Description of the task
Using the source text on the photovoltaic system data, answer these questions:
(a) In which city was the data source located?
(b) What is the name of the repository that holds the data?
(c) Which two kinds of maximum power point tracking does the text say have been used recently to ensure PV systems can operate at optimal efficiency?

Source text
▶
Data source location	Institution: California State University City/Town/Region: Fullerton Country: United States Latitude and longitude (and GPS coordinates) for collected samples/data: 33.8823° N, 117.8851° W
Data accessibility	Primary Data With the article Repository name: Mendeley Data Data identification number (DOI): 10.21227/fjbq-0321 Direct URL to data: https://data.mendeley.com/datasets/3fr92f4xy9/1

Value of the Data

• •The data presented in this work can interest a broader community of researchers involved in designing and modeling machine learning algorithms for optimizing solar panels.
• •With this data, the readers can evaluate the behavior of PV systems under different shading and fault conditions at various temperatures to better understand the performance of PV panels in different conditions.
• •In this research, we compare a variety of machine learning (ML) algorithms to identify faults in PV systems. These results can be helpful for comparing with other ML algorithms to enhance the performance of PV based systems to power drones, lookout towers, small electronic devices, embedded systems, and many others. Drones have shown their effectiveness during natural or human-made hazards such as forest fires, nuclear accidents, floods, and others. In such operation before the deployment of solar powered drones, the presented data will enable to test the performance of PV modules in different hazardous operating conditions. Even smart sensors installed at a remote location can be powered by PV based system. The presented dataset is useful for simulating its performance in various operating conditions.
• •Recently, machine learning [1], [2], [3], [4], [5] and fuzzy logic-based [6], [7], [8], [9] maximum power point tracking (MPPT) have been used to ensure the PV systems can operate at optimal efficiency. All the techniques require a dataset to test their algorithm's effectiveness before deploying it on an existing PV system. The data presented in this work is beneficial in testing the MPPT algorithm in a realistic virtual environment.
◀
Information shown
▶
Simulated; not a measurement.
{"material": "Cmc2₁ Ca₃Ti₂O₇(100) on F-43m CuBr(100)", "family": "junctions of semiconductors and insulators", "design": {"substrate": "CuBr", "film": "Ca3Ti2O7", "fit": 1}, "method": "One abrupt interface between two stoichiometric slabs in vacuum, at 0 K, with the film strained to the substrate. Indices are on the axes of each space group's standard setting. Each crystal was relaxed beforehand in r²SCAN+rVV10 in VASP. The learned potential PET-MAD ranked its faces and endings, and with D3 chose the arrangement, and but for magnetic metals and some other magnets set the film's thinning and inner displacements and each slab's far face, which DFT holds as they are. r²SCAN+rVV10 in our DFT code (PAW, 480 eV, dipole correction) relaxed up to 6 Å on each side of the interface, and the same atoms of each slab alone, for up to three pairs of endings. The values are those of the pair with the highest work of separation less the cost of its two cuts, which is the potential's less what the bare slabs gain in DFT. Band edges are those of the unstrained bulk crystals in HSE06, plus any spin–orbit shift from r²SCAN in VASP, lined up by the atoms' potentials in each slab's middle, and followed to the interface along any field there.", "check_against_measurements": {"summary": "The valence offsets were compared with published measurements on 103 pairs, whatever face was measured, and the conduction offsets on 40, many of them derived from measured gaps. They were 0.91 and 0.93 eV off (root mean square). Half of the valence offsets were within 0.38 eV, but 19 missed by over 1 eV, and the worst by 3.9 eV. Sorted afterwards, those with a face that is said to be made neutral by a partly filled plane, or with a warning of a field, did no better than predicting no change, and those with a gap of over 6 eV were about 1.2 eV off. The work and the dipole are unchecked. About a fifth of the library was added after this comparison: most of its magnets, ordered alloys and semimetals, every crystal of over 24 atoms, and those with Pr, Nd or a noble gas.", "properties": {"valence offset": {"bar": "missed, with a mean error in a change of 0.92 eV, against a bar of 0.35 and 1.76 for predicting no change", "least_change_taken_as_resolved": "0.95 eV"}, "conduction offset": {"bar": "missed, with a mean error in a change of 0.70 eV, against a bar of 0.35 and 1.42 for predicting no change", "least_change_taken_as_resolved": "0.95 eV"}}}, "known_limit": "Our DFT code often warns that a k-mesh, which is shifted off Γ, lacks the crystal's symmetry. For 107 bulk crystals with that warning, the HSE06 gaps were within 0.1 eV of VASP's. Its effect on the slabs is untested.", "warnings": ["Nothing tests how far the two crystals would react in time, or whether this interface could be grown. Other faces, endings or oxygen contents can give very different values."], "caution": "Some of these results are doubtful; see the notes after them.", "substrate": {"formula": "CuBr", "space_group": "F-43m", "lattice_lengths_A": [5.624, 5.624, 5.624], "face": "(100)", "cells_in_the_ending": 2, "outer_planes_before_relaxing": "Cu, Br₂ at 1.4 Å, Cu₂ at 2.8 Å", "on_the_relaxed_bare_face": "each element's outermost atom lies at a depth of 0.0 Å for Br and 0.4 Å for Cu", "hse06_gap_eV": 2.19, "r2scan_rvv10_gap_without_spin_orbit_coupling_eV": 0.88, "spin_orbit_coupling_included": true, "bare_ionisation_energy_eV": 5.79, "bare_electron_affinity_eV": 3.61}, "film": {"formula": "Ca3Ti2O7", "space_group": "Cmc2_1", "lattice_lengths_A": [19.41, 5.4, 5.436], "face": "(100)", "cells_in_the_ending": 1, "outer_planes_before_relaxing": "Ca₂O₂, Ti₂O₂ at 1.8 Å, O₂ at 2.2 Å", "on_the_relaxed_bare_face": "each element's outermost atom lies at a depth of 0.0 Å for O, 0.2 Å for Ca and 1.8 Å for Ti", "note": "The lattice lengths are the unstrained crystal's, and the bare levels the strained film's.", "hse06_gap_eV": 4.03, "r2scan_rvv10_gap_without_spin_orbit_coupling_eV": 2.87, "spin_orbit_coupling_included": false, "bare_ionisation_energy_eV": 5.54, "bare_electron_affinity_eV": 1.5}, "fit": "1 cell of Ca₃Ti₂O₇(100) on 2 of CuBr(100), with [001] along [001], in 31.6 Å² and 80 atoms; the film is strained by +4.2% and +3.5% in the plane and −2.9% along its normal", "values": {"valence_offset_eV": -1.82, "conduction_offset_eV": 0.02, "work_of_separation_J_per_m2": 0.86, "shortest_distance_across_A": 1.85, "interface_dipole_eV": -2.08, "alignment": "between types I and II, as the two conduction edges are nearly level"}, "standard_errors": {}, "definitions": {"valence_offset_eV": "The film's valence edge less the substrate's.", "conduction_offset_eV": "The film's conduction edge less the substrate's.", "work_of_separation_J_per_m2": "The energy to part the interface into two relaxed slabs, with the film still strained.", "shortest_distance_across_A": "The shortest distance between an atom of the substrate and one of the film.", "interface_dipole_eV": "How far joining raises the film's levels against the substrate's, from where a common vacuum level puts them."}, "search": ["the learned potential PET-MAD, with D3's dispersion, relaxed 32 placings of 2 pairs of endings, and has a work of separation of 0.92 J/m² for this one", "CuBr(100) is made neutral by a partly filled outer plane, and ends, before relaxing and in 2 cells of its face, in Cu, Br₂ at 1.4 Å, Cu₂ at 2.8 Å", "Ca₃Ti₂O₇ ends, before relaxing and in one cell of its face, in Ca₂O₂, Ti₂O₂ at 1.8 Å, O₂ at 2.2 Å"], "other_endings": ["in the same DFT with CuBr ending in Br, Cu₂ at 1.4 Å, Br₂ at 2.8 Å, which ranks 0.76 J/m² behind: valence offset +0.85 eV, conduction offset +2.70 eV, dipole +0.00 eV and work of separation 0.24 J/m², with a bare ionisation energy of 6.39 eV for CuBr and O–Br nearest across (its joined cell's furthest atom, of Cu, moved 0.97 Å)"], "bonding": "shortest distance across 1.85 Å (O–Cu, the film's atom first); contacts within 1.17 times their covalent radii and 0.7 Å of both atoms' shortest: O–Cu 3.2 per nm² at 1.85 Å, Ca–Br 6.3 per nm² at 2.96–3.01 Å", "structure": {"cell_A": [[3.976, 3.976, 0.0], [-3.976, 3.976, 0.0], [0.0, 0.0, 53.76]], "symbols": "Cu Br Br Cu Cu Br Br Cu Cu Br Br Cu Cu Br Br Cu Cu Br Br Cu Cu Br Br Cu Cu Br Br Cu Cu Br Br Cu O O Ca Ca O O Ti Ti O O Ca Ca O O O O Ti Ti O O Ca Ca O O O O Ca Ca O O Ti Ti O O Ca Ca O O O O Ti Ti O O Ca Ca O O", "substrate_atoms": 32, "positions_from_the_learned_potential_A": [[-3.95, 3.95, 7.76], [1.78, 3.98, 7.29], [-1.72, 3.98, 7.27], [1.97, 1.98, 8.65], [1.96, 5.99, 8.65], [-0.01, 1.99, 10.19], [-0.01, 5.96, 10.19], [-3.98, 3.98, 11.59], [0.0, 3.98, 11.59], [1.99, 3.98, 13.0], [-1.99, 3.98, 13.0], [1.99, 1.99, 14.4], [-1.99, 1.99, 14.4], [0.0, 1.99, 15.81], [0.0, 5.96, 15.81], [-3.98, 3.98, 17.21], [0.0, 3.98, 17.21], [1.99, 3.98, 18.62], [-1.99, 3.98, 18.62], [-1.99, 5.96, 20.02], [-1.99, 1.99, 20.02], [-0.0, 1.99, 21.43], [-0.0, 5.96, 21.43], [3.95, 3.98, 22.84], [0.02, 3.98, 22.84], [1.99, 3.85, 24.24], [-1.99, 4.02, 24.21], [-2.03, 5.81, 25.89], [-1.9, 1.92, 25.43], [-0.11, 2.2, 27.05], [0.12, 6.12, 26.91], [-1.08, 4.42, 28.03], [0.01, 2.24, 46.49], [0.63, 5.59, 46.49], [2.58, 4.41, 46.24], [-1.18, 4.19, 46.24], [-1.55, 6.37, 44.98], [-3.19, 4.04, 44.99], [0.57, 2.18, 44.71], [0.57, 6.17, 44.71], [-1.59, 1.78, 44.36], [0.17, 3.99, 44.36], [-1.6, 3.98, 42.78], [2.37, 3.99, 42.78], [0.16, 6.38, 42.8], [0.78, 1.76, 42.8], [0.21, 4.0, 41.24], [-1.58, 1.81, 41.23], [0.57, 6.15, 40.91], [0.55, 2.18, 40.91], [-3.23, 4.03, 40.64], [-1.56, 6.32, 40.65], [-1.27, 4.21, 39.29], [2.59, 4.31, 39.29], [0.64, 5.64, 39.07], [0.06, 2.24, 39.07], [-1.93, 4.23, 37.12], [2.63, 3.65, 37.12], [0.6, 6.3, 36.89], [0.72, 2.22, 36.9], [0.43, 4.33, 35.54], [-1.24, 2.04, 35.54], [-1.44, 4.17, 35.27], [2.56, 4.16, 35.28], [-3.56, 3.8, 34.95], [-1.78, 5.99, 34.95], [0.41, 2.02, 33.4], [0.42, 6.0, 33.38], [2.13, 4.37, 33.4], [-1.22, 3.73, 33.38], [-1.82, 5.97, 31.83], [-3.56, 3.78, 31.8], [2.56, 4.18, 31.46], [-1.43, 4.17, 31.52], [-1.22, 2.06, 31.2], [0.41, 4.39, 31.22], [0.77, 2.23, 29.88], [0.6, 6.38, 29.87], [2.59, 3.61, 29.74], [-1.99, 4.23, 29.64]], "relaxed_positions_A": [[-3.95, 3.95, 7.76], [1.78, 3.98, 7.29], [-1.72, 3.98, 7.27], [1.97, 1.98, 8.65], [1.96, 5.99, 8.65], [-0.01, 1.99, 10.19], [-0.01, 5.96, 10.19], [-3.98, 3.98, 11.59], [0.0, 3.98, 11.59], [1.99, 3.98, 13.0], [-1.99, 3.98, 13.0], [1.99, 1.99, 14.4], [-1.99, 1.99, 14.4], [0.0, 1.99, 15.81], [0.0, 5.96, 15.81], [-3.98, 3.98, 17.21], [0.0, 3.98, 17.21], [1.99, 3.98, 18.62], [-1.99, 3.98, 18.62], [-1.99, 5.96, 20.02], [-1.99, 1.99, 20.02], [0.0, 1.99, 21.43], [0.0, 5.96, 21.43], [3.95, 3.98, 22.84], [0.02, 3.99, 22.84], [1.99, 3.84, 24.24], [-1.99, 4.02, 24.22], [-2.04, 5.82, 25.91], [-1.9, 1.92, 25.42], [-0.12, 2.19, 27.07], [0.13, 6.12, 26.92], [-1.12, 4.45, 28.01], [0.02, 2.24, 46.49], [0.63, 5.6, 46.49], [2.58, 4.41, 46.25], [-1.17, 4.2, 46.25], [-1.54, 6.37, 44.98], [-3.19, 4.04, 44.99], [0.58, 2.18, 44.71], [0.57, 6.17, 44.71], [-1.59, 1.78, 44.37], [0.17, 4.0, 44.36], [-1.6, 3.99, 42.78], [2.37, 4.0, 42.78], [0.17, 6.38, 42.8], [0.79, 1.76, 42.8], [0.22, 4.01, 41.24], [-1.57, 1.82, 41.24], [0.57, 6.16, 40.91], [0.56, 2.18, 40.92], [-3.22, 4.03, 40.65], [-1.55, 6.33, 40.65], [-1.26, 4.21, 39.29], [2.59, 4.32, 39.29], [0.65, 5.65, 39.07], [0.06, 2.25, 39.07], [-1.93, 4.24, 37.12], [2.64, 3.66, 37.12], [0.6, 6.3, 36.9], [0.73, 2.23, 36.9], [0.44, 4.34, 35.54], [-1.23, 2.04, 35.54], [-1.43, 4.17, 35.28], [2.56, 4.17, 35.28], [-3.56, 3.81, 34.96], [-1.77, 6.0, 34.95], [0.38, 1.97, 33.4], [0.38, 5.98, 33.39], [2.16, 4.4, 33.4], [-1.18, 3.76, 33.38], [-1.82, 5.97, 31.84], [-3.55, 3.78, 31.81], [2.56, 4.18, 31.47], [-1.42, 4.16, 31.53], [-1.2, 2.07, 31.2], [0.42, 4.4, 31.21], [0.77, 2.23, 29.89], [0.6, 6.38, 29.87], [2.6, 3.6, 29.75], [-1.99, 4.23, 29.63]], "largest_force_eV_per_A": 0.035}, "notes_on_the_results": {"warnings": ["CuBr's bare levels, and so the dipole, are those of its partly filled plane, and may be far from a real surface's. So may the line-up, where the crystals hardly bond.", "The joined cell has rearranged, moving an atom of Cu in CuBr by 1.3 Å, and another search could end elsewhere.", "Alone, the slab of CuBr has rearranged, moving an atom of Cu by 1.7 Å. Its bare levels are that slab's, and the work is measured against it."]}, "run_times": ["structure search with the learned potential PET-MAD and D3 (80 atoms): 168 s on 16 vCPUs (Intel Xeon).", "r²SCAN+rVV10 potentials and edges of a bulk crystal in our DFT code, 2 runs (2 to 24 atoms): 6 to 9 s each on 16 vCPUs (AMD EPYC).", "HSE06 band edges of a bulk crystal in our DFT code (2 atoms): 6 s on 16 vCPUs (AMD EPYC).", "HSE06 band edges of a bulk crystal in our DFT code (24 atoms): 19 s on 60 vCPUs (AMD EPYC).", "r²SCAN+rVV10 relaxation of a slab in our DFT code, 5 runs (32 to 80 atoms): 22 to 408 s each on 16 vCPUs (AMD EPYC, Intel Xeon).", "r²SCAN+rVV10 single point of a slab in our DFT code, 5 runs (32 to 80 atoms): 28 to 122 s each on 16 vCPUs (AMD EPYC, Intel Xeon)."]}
◀
▶
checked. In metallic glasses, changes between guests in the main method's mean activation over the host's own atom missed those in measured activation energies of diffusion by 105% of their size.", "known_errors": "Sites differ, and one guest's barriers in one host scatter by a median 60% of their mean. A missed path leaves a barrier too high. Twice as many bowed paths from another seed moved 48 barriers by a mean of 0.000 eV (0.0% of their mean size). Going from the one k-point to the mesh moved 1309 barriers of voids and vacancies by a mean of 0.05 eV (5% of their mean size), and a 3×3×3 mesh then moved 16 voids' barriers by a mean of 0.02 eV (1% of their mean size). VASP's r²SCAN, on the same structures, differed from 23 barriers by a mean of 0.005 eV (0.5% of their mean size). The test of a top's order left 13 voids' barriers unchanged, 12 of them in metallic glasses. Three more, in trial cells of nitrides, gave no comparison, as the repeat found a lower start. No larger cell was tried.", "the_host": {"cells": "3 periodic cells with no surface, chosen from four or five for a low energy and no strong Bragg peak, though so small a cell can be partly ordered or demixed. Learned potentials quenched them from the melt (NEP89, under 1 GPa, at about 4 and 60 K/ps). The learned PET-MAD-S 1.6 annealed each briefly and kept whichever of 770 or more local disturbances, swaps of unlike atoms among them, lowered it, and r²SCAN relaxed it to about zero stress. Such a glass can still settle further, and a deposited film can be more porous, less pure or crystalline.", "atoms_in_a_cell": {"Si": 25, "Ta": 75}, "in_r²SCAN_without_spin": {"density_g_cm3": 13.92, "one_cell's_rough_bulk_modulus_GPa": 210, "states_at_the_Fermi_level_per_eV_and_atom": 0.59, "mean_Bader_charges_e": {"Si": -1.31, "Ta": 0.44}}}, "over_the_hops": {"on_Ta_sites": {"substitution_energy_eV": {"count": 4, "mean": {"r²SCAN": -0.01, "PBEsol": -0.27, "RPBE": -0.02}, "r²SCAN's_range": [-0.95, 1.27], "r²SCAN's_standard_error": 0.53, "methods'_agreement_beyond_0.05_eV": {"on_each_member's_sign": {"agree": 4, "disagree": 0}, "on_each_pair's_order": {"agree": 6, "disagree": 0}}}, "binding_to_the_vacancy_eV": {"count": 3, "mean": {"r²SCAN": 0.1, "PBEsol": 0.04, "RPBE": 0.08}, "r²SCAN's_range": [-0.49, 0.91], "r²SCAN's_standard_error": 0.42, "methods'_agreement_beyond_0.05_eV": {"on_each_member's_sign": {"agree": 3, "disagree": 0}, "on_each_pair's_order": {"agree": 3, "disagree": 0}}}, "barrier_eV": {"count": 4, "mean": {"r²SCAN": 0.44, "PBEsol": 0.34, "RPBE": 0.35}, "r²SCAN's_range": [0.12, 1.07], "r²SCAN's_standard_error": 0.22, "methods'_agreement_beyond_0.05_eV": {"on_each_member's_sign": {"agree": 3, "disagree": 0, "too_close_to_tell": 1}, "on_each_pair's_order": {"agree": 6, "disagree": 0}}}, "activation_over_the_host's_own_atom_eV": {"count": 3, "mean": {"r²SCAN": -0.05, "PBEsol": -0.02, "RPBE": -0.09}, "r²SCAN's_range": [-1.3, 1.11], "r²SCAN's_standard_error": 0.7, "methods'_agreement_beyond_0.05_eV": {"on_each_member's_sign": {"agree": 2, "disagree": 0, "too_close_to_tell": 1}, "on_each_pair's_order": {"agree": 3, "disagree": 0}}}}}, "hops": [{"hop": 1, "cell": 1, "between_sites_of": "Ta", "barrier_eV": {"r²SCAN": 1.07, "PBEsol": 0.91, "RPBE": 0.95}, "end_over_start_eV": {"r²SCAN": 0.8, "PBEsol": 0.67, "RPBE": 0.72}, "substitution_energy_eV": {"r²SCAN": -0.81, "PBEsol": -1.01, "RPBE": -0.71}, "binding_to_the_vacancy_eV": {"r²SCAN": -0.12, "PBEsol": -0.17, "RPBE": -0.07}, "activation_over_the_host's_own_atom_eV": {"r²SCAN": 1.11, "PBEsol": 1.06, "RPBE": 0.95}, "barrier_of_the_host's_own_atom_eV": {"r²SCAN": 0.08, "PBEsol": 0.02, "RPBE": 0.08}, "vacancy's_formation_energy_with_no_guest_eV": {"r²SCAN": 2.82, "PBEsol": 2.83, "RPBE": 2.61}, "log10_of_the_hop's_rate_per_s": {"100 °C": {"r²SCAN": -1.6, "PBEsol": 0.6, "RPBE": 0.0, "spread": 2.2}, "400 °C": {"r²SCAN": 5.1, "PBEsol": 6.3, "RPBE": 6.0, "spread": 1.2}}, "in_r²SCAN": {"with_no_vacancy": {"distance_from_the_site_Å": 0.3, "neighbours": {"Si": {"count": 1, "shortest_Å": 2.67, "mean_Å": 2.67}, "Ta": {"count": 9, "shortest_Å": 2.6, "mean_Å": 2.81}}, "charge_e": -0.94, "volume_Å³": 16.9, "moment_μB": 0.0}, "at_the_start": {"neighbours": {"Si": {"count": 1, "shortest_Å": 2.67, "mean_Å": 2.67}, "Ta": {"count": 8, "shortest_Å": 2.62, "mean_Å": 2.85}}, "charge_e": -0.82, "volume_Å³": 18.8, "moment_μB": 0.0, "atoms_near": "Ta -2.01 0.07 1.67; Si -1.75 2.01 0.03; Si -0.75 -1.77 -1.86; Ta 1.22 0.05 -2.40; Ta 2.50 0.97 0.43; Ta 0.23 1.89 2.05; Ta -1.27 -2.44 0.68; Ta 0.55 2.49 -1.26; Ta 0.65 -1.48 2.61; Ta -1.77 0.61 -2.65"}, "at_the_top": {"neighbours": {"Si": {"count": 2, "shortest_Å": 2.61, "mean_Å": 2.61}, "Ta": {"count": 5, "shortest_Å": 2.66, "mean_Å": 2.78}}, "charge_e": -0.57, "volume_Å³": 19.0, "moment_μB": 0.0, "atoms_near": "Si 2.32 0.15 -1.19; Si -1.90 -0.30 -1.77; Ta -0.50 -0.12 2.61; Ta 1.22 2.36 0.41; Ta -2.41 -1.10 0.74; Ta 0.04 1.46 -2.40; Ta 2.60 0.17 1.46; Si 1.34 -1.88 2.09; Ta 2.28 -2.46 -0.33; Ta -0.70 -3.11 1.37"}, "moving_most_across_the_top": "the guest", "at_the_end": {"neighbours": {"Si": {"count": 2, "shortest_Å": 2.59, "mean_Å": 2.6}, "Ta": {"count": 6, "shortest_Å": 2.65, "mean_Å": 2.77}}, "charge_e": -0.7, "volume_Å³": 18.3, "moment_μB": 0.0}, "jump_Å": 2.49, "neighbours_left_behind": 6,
◀
Output
(a) Fullerton
(b) Mendeley Data
(c) Machine learning-based and fuzzy logic-based